Ellipsoidal and hyperbolic Radon transforms; microlocal properties and injectivity

TL;DR

This paper analyzes the microlocal properties and injectivity of novel ellipsoid and hyperboloid Radon transforms, with applications to ultrasound tomography, providing theoretical insights and practical reconstructions.

Contribution

It introduces a new Radon transform over ellipsoids and hyperboloids, proves its microlocal properties and injectivity under specific conditions, and applies these results to ultrasound reflection tomography.

Findings

R is a Fourier Integral Operator satisfying the Bolker condition under certain support conditions.

Injectivity results are established for cylindrical geometries relevant to Ultrasound Reflection Tomography.

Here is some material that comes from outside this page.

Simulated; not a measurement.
{"formula": "Cu3NbTe4", "space_group": "P-43m", "property": "surface energy and band edges", "of": {"face": "(1 0 0)", "termination": "half a plane of Cu, with 2 Te at 1.42 Å beneath it as cut"}, "method": {"name": "r²SCAN+rVV10 on a slab, with HSE06 for the band edges that are marked so", "program": "dft", "known_error": "In our tests on ten faces, ionisation energies were on average 0.4 eV off in HSE06 and 0.8 in r²SCAN, and up to 1.1 and 1.7 too low (MgO), and seven faces' affinities 0.3 and 0.4 eV off on average, and up to 0.9 and 1.2; the surface energy is untested."}, "notes": ["The cut leaves half of one plane on each side, and a face that ends in a whole plane can have very different values.", "The cut breaks 5.7 Cu–Te (2.59 Å) bonds per nm², besides 2.9 Cu–Nb (2.95 Å) contacts, for the two new faces together.", "The slab is bare and stoichiometric. A learned potential (PET-OMat) chose its cut and starting positions, from which r²SCAN+rVV10 relaxed it, with its middle held. A reconstruction may have been missed.", "The values leave out spin–orbit coupling.", "The remaining notes are on the crystal's structure and ground state.", "r²SCAN+rVV10 puts Cu's and Ag's filled d levels too high, so such a compound's gap is typically 0.6 to 1.1 eV too narrow, and can close."], "caution": "Some of these results are doubtful; see the notes after them.", "values": {"surface_energy_J_per_m2": 0.56, "ionisation_energy_eV": 4.54, "electron_affinity_eV": 3.47, "ionisation_energy_hse06_eV": 4.77, "electron_affinity_hse06_eV": 3.25, "gap_at_face_eV": 1.07, "tensile_surface_stress_averaged_over_directions_N_per_m": 0.0, "outer_atoms_move_out_from_slab_middle_A": {"Cu": -0.36}}, "structure": {"cell": {"a": 5.906}, "sites": [["Cu", "3c", 0, 0.5, 0.5], ["Nb", "1b", 0.5, 0.5, 0.5], ["Te", "4e", 0.2408, 0.2408, 0.2408]], "relaxed_in": "r²SCAN+rVV10", "starting_structure": "a calculated one from the Materials Project", "slab": {"atoms": 64, "thickness_A": 23.6, "surface_cell": {"a": 8.35, "b": 8.35, "gamma": 90.0}}}, "ground_state": {"method": "r²SCAN+rVV10", "program": "dft", "energy_above_hull_meV_per_atom": 0, "magnetic_order": "none"}, "notes_on_the_results": {"notes": ["Another cut of this face, which the learned potential puts about as low or lower, wasn't calculated to the end or failed a check."]}, "run_times": {"this_property": ["The learned potential PET-OMat, first guess at the structure, which DFT may not use (8 atoms): 9 s on 4 vCPUs (Intel Xeon).", "The learned potential PET-OMat, screening and relaxations of candidate slabs, 3 runs (at most 128 atoms): from 50 s (1 face) to 2.1 min (8 faces) on 16 vCPUs, summing to 4.0 min.", "r²SCAN+rVV10 single point, 12 runs: from 9 s (8 atoms, 80 k-points) to 9.8 min (40 atoms, 49 k-points, cell with vacuum) on 4 vCPUs, summing to 23 min.", "r²SCAN+rVV10 relaxation in a fixed cell, 2 runs (4 k-points, cell with vacuum, 5 steps): 1.9 min (64 atoms) and 2.4 min (48 atoms) on 4 vCPUs.", "r²SCAN+rVV10 single point with band energies (64 atoms, 9 k-points, bands at 10 k-points, cell with vacuum): 5 s on one H100 GPU.", "r²SCAN+rVV10 single point with band energies (8 atoms, 32 k-points, bands at 1 k-point): 3 s on 4 vCPUs (AMD EPYC 9R45).", "HSE06 single point with band energies (8 atoms, 5×5×5 k-mesh, bands at 5 k-points): 33 s on 16 vCPUs (AMD EPYC).", "r²SCAN+rVV10 single point with band energies (8 atoms, 5×5×5 k-mesh, bands at 1 k-point): 9 s on 4 vCPUs (AMD EPYC).", "r²SCAN+rVV10 single point with band energies, 2 runs (40 atoms, cell with vacuum): 79 s (49 k-points, bands at 7 k-points) and 1.9 min (12 k-points, bands at 29 k-points) on 16 vCPUs (AMD EPYC).", "r²SCAN+rVV10 single point, 3 runs (cell with vacuum): from 31 s (24 atoms, 6 k-points) to 41 s (48 atoms, 4 k-points) on 4 vCPUs (AMD EPYC), summing to 1.9 min.", "r²SCAN+rVV10 single point, 4 runs (cell with vacuum): from 22 s (24 atoms, 12 k-points) to 55 s (40 atoms, 49 k-points) on 16 vCPUs (AMD EPYC), summing to 2.3 min.", "HSE06 single point, 3 runs (cell with vacuum): from 80 s (24 atoms, 6 k-points) to 2.0 min (48 atoms, 4 k-points) on 16 vCPUs (AMD EPYC), summing to 5.1 min.", "r²SCAN+rVV10 relaxation in a fixed cell, 5 runs (cell with vacuum): from 18 s (24 atoms, 4 k-points, 5 steps) to 48 s (40 atoms, 25 k-points, 4 steps) on 16 vCPUs (AMD EPYC), summing to 2.5 min.", "Together these used 6.7 vCPU-hours and 5 s of an H100.", "These runs were for 4 cuts of its faces together."]}}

Example reconstructions validate the microlocal theory and demonstrate practical applicability.

Abstract

We present novel microlocal and injectivity analyses of ellipsoid and hyperboloid Radon transforms. We introduce a new Radon transform, $R$, which defines the integrals of a compactly supported $L^2$ function, $f$, over ellipsoids and hyperboloids with centers on a smooth connected surface, $S$. $R$ is shown to be a Fourier Integral Operator (FIO) and in our main theorem we prove that $R$ satisfies the Bolker condition if the support of $f$ is connected and not intersected by any plane tangent to $S$. Under certain conditions, this is an equivalence. We give examples where our theory can be applied. Focusing specifically on a cylindrical geometry of interest in Ultrasound Reflection Tomography (URT), we prove injectivity results and investigate the visible singularities. In addition, we present example reconstructions of image phantoms in two-dimensions, and validate our microlocal theory.